DOCUMENT TEXT:
Where NUMBER-OF-STEPS is the number of steps to run (1 step should result in all PR0’s), NUMBER-OF-PAGES is the number of pages to assume, INPUT-FILE is a file of “link-source<tab>destination” lines, OUTPUT-DIRECTORY is a directory to put the results of all steps and the final output, and the optional PREFIX is the prefix to pass to grep-mapper to extract from the last iteration of the MapReduce job. (If none is supplied, the grep mapper will not run.)

 

pagerank-ec2.sh is a shell script suitable for running your compiled PageRank program on a cluster on EC2, similar to the script we used to run wordcount + sort in the EC2 lab

Supplied program

grep-mapper.c contains finished code for a mapper that pass through keys starting with a string specified by an environment variable. The shell scripts will use this to postprocess your output to extract the page rank of a particular set of websites.

 

Note on Environment Variables used by Templates

Our template code receives values like the number of pages and whether it is the first or last step through environment variables. It supplies the necessary values of these environment variables through local variables in the PageRank reducer and combiner templates. The environment variables are:

 

  1. FIRST_STEP: set to the string “true” if and only if executing the first iteration of the pagerank computation;
  2. LAST_STEP: set to the string “true” if and only if executing the last iteration of the pagerank computation;
  3. PAGES: set to the number of pages passed as an argument to our runner scripts.

AIM OF THE EXERCISE:
Using the PageRank program notes, answer each of these briefly.
1. What happens to the grep mapper if no PREFIX is supplied?
2. Which file contains finished code for a mapper that passes through keys starting with a specified string?
3. What is the PAGES environment variable set to?

INPUT DATA:
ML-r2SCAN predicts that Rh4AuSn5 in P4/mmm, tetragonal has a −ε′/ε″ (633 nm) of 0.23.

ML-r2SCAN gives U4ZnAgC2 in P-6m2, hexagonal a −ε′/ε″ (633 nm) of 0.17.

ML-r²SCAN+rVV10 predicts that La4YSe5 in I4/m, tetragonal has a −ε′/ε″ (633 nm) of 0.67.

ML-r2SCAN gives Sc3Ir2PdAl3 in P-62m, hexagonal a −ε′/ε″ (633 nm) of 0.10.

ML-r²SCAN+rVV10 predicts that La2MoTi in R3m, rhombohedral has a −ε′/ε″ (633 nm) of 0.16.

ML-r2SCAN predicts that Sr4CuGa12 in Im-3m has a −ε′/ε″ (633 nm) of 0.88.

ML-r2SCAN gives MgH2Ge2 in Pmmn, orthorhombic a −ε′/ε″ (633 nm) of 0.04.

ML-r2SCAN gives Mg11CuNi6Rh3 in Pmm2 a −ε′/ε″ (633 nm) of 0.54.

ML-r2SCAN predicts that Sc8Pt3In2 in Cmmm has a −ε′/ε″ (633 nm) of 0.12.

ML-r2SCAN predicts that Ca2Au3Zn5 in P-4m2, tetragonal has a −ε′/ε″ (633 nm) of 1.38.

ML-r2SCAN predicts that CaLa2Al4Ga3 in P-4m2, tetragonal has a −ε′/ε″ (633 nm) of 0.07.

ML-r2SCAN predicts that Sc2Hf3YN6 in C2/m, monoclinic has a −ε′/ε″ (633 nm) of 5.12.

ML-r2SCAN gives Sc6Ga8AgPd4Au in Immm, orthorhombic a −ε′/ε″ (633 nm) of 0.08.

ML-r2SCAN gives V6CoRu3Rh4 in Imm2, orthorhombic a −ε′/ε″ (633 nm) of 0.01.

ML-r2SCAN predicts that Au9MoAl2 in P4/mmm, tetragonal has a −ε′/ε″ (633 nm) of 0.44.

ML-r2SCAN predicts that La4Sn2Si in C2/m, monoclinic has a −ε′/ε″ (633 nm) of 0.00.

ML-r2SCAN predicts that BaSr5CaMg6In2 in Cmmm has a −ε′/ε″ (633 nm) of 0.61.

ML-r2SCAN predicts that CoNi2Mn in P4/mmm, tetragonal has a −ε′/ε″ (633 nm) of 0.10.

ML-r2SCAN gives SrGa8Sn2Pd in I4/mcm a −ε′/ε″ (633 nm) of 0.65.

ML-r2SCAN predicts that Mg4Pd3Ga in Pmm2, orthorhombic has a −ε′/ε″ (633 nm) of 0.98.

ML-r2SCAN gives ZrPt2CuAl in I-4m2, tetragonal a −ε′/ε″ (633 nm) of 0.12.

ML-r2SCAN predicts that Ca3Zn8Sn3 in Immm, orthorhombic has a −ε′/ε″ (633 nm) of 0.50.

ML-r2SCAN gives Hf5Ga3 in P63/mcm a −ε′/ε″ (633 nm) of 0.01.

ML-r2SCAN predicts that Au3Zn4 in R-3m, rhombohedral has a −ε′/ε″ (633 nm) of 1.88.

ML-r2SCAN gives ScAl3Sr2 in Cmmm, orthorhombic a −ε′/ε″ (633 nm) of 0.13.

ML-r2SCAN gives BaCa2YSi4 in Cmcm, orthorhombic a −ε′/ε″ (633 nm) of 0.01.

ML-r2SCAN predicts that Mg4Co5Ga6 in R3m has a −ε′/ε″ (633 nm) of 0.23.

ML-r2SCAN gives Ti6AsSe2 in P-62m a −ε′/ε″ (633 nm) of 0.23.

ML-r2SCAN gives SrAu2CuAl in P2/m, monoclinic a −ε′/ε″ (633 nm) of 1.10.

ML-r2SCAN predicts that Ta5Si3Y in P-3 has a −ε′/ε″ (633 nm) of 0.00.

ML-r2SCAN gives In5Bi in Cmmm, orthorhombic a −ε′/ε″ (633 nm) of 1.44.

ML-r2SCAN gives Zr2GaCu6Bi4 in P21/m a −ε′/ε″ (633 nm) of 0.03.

ANSWER SECTION:
1. It will not run.
2. grep-mapper.c
3. The number of pages passed as an argument to the runner scripts.